Today, workers are well protected against discrimination in the workplace, at least on paper. Most states and the federal government have robust laws prohibiting a broad spectrum of discriminatory actions—and retaliation against those who come forward. Despite those laws, however, workplace discrimination continues to be problem: according to a 2021 study by Ten Spot, an employee engagement platform, 70% of respondents indicated they’d experienced some kind of discrimination or abuse at work.
While discrimination can come in many different forms, workers usually experience one of four discriminatory practices: aggressive (or microaggressive) behavior, pay inequity, unfair promotions, or unjustified termination.
Workers should pay attention when managers use language or exhibit attitudes that communicate aggression toward any class of workers, which often takes the form of prejudicial ideas about employees’ willingness to or fitness for work. For example, as employers today struggle to find and keep employees, there’s a tendency to blame the challenging labor market on younger workers’ attitudes. “Millennials don’t like to work” is an aggressive statement, showing discrimination toward people of a certain age. Any statement that displays prejudice toward any group, even through humor, represents a form of discrimination.

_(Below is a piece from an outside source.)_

SrCaY₄O₈ (Amm2), +1.2% biaxial strain in the (001) plane by HSE06 => calculated smallest direct gap 4.778 eV
Ti₅Ge₃O (P6₃/mcm) by MACE-MPA-0 (machine-learned potential) => formation energy -1.2 eV/atom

Employers generally discourage employees from sharing salary information with their peers, but your right to do so is protected by federal law. Workers are entitled to be compensated fairly for their work, and employers are prohibited from paying differently based on an employee’s race, gender, age, disability, or other protected classification. By comparing salaries, it’s usually easy to see whether variation in pay (which also might result from negotiation) shows a discriminatory pattern.
Employees can usually get a good idea about whether they have an equal opportunity to advance in their companies by looking at the management structure. If there’s no diversity at the higher levels of management, it may be a sign that bias exists. If it does, employees of a protected class who apply for a promotion might receive more scrutiny than a peer who “fits in” with the existing structure. When that happens, it’s a clear sign of workplace discrimination.
It’s against the law to terminate an employee because of a protected status, but it still happens; and in order to obscure the actual reason for the termination employers often invest time in building a case well beforehand. This might involve overly critical employee reviews or excessive discipline. Even if that case is built effectively, however, if it can be shown that discriminatory practices played any role in the process the termination is unjustified.
Some employers possess biases even while being devoted to a progressive diversity mission. In those cases, pointing out evidence of discrimination or communicating with HR can bring meaningful change. More often, however, employers are aware of their biases and make efforts to justify or cover up discriminatory practices—increasing the difficulty of challenging them. Consulting with a qualified attorney is always a good first step when experiencing workplace discrimination, followed by pushing for change inside the company and contacting the Equal Employment Opportunities Commission (EEOC) to file a claim.